"THERE'S money in quarry," Governor Ed Panlilio was quoted as saying on Sunday, guardedly exultant over the fact that in a matter of five days, P5 million went into the province's coffers from quarry tax collections.
Someone fed thousands with two fishes and five loaves of bread with lots of leftover in a single day, but He was more than a priest and governor.
Still, what the Panlilio administration has just achieved can be considered a minor miracle in a land long under the spell of quarry magicians.
A little mental exercise will tell you that that's a cool P1million a day from this controversial sand-mining activity in the province. You probably need a calculator to arrive at what the province could have earned at this daily take since Day One of the quarry tax collections.
Well, it's a humongous lot that required no less than the filing of graft charges against former Pampanga governor Mark T. Lapid and his father, Senator Lito M. Lapid, by reelected Vice Governor Joseller "Yeng" Guiao. Some say the earnings could have reached billions of pesos. Which is why some angry concerned citizens, from well-meaning politicians to well-meaning priests, have described the tremendous losses the Provincial Government incurred from quarry tax collection irregularities as in the vicinity of plunder.
That is a case that may well be proved if the Panlilio administration continues to rake in millions day in, day out in its corrupt-free and systematic management of quarry tax collection.

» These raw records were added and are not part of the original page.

DFT-PBE gives α-Ti₃C₂Si ((0001) in-plane biaxial strain of +0.8%) a volume of 12.2 Å³ per atom. Experimentally, unstrained Ti3C2Si (P63/mmc) has a volume of 11.96 Å³/atom (diffraction).

LAK gives cubic Sn₃SiC₄ (No. 215) ((001) in-plane biaxial strain of -1.6%) a volume of 14.5 Å³ per atom.

DFT-PBEsol predicts that orthorhombic Hf₂ZrSiO₈ (No. 25) has a formation energy of -3.04 eV per atom.

DFT-PBE predicts that tetragonal Mo₅Ge₃ (No. 140) ((001) in-plane biaxial strain of -0.8%) has a volume of 15.1 Å³ per atom.

MACE-MPA-0 (machine-learned potential) gives monoclinic Pd₂TeSe₃ (No. 4) ((010) in-plane biaxial strain of +0.8%) a volume of 21.8 Å³ per atom.

DFT-PBEsol predicts that cubic lead titanium oxide (Pmmm initial structure) has an energy relative to the I4/m structure of -3.89 meV/atom.

PET-OMat-S (machine-learned potential) predicts that monoclinic Pb₄SnS₂Te₃ (No. 12) has a volume of 31.6 Å³ per atom.

rSCAN gives tetragonal ScHf₂TaO₈ (No. 82) ((001) in-plane biaxial strain of +2%) (remark: doubtful) a hole mass (harmonic mean over directions) of 1.648 m_e.

PBE+U gives Ca4AuMnO6 (Cmcm) a volume of 14.2 Å³ per atom.

PBE+D3 predicts that rhombohedral InGaS₂ (No. 160) has a volume of 24.1 Å³ per atom.

DFT-PBEsol predicts that orthorhombic CoNi₂Si₆ (No. 71) (under an applied pressure of 2.5 GPa) has a density of states within about 0.2 eV of the Fermi level of 0.137 states/eV per atom.

EAM (force field) gives Ti2Mo9Cu (C2/m) a shear modulus (Hill average) of 99.34 GPa, a Young's modulus (Hill average) of 255.3 GPa, a Poisson's ratio (Hill average) of 0.285, a longitudinal speed of sound in a polycrystal of 6.059 km/s, a transverse speed of sound in a polycrystal of 3.322 km/s and an elastic Debye temperature of 440.1 K.

DFT-PBEsol predicts that NbZr2O6 (P-3m1) has a density of states within about 0.2 eV of the Fermi level of 0.647 states/eV per atom.

MS2 predicts that monoclinic Sc₂In₂AlN₅ (No. 8) has a mean electron effective mass of 0.57 electron masses.

PET-OMat-S (machine-learned potential) predicts that trigonal CoAg₂Al₅ (No. 164) (uniaxial strain ∥ [0001]: -0.8%) has a volume of 15.6 Å³ per atom.

DFT-PBEsol gives layered lithium nickelate (No. 166) ((0001) in-plane biaxial strain of +1.2%) a net magnetic moment of 0.25 μB per atom.

HSE06@PBE gives hexagonal GeSiO₄ (No. 186) (under an applied pressure of 10 GPa) a calculated smallest direct gap of 6.610 eV.

HSE06@PBE gives Ge3Si3N8 (Imm2) (+3% biaxial strain in the (001) plane) a calculated smallest direct gap of 3.152 eV.

DFT (r2SCAN) predicts that monoclinic Os₃NiSb₃As₅ (No. 6) (remark: doubtful: the average over energy may be far from the value at the Fermi level itself, and can even change the other way) has a density of states within about 0.4 eV of the Fermi level of 0.256 states/eV per atom.

MACE-MPA-0 (machine-learned potential) gives cubic VMn₂Tl (No. 225) a volume of 15.3 Å³ per atom.

DFT-PBEsol gives orthorhombic RuWO₅ (No. 38) a formation energy of -1.64 eV per atom.

SevenNet-0 (machine-learned potential) gives rhombohedral CuPF₄ (No. 166) a volume of 11.9 Å³ per atom.

MACE-MPA-0+D3(BJ) (machine-learned potential) gives MgCd3Zn2O6 (P3m1) a volume of 14.2 Å³ per atom.

RPBE predicts that an isolated sheet of GeS (germanium(II) sulfide) (isotropic in-plane strain of +1.5%) has an ionization potential of 5.07 eV.

PBE+U predicts that EuPt2Ge2 (P21/c) has a largest spin moment on one atom of 6.710 μB.

PBE+D3(BJ) gives 3R-tantalum(IV) sulfide a volume of 18.7 Å³ per atom. Experimentally, TaS2 (Fmm2) has a volume of 35.06 Å³/atom (diffraction).

HSE06@PBE gives rhombohedral Mg₂HfSiO₆ (No. 146) a calculated band gap of 6.66 eV.

WC gives rutile MoO2 (P42/mnm) (+3.6% uniaxial strain along [001]) (remark: doubtful) a density of states within about 0.2 eV of the Fermi level of 0.290 states/eV per atom and a spin polarisation near the Fermi level of 55.59 %.

DFT-PBE predicts that rhombohedral GaAlO₃ (No. 161) (uniaxial strain ∥ [0001]: -2%) (remark: doubtful) has a mean transverse strain of 0.412 %.

rSCAN gives an isolated sheet of GaS (gallium monosulfide) an ionization potential of 6.49 eV.

DFT-PBEsol predicts that orthorhombic CoIrPAs (No. 25) has a volume of 14.0 Å³ per atom.

PBE+D3(BJ) predicts that trigonal Ga₄TeSeS₂ (No. 156) has a formation energy of -0.54 eV per atom.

And even if the plunder hunt fails, Panlilio's encouraging performance this early in the quarry front should still be a cause for worry for the Lapids. The discrepancy in quarry collections may be hard to explain away. And then, there are the attendant issues like negligence, fraudulent documentations, etc.
Will the P1 million a day income stay, increase or go down? It's early to tell which way. As a fair warning, the P5 million earned was advanced purchases. But there is a good, perhaps forgotten, reason to think about that this figure will further improve. Remember the National Resources Development Corp. (NRDC)?
During the Lapid the Younger watch, the NRDC came up with a very lucrative offer to the province through Guiao and the Provincial Board. The NRDC had guaranteed the province a minimum of P150 million. To make a long story short, the proposal was neatly nipped in the bud by dolts in the PB.
At the rate the Panlilio bright spice girls are doing, the province stands to even exceed the NRDC's offer. If it does well as it is starting to, the province could easily earn P20 million a month or a whooping P240 million year!
No wonder, the governor could only be ecstatic with his breath-taking understatement.
Because, and this one jaw-dropping, at the rate he is turning things around in the quarry front, Panlilio will be hard to beat in 2010, income-wise (for the province) and political-wise (for himself). That is as simple and clear as it could get.